● DOCUMENT EXTRACT
Segment Open

于 2013/11/11 21:06, Veaceslav Falico 写道:
> On Mon, Nov 11, 2013 at 08:36:04PM +0800, Ding Tianhong wrote:
>> Now the bond slave list is not protected by bond lock, only by RTNL,
>> but the monitor still use the bond lock to protect the slave list,
>> it is useless, according to the Veaceslav's opinion, there were
>> three way to fix the protect problem:
>>
>> 1. add bond_master_upper_dev_link() and bond_upper_dev_unlink()
>> in bond->lock, but it is unsafe to call call_netdevice_notifiers()
>> in write lock.
>> 2. remove unused bond->lock for monitor function, only use the exist
>> rtnl lock(), it will take performance loss in fast path.
>> 3. use RCU to protect the slave list, of course, performance is better,
>> but in slow path, it is ignored.

Segment Closed

● THE TASK
List the three ways to fix the protect problem that are numbered in the email about the bond slave list, leaving out the remarks on their safety or performance.

● GIVEN INFORMATION

Segment Open

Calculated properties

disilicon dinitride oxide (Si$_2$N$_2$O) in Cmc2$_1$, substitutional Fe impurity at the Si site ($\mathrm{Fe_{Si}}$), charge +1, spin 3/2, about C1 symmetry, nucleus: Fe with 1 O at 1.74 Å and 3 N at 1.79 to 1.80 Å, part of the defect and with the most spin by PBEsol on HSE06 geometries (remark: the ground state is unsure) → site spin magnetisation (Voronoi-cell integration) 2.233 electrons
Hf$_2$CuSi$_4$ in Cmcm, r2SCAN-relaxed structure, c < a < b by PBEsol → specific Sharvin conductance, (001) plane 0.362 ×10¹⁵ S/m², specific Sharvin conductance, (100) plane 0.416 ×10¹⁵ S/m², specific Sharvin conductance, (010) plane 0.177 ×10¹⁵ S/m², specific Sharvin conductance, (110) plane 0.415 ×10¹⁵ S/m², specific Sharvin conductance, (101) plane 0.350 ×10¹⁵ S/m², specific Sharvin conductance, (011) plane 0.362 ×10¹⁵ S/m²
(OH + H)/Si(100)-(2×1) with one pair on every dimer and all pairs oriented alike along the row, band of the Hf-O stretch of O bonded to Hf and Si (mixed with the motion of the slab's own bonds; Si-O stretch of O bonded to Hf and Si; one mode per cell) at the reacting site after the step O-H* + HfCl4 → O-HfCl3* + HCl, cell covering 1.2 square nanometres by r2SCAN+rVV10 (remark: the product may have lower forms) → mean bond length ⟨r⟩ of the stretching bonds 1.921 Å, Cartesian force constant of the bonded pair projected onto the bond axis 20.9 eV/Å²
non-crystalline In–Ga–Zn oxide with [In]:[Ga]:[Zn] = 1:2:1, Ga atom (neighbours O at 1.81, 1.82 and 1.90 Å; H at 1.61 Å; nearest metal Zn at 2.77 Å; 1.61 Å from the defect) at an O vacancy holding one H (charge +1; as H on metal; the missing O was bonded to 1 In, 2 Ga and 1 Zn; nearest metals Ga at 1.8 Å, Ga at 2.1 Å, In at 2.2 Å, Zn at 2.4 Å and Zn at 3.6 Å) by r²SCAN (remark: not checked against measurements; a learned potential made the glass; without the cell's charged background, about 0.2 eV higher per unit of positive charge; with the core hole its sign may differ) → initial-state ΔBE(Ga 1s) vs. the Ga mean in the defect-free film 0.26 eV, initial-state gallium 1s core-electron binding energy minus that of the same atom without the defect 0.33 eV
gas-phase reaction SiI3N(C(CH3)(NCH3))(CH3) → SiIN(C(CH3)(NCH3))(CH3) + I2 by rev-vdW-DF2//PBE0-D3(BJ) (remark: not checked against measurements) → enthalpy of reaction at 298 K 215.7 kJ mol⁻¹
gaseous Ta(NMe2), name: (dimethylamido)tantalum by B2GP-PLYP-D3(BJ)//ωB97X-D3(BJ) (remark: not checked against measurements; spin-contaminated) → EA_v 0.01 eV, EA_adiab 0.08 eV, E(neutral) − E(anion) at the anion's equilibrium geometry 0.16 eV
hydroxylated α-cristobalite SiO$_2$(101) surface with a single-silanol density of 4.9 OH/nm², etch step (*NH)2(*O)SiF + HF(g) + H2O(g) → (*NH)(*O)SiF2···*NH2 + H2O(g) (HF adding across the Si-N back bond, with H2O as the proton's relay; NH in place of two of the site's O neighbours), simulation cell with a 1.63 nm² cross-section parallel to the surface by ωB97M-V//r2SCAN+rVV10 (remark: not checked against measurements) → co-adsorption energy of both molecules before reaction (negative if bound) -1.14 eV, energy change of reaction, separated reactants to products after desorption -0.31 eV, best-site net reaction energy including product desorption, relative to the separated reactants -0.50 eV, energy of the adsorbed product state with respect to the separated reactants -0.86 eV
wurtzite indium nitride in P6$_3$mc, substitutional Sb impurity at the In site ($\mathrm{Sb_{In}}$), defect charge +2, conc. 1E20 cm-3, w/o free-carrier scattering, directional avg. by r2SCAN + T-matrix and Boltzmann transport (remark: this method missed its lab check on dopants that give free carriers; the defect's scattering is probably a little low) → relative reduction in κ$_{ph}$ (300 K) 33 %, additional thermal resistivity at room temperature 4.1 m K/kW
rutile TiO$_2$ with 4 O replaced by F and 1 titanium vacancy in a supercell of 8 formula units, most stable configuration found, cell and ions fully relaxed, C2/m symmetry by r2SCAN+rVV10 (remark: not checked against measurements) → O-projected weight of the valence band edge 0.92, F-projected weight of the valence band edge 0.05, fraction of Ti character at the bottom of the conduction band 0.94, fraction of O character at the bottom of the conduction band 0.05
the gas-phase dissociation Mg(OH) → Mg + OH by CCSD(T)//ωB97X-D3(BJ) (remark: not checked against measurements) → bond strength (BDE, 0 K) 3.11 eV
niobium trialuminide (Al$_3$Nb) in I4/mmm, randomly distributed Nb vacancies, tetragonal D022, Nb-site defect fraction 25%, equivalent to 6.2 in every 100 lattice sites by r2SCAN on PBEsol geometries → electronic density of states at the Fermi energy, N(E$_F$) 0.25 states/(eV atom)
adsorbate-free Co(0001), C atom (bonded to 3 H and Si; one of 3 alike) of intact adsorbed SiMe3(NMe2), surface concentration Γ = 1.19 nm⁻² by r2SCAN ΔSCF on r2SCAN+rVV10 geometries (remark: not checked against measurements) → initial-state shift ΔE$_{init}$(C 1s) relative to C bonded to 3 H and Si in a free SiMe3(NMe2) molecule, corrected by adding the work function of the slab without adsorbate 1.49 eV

Segment Closed

● ANSWER SPACE
1. add bond_master_upper_dev_link() and bond_upper_dev_unlink() in bond->lock
2. remove unused bond->lock for monitor function, only use the exist rtnl lock()
3. use RCU to protect the slave list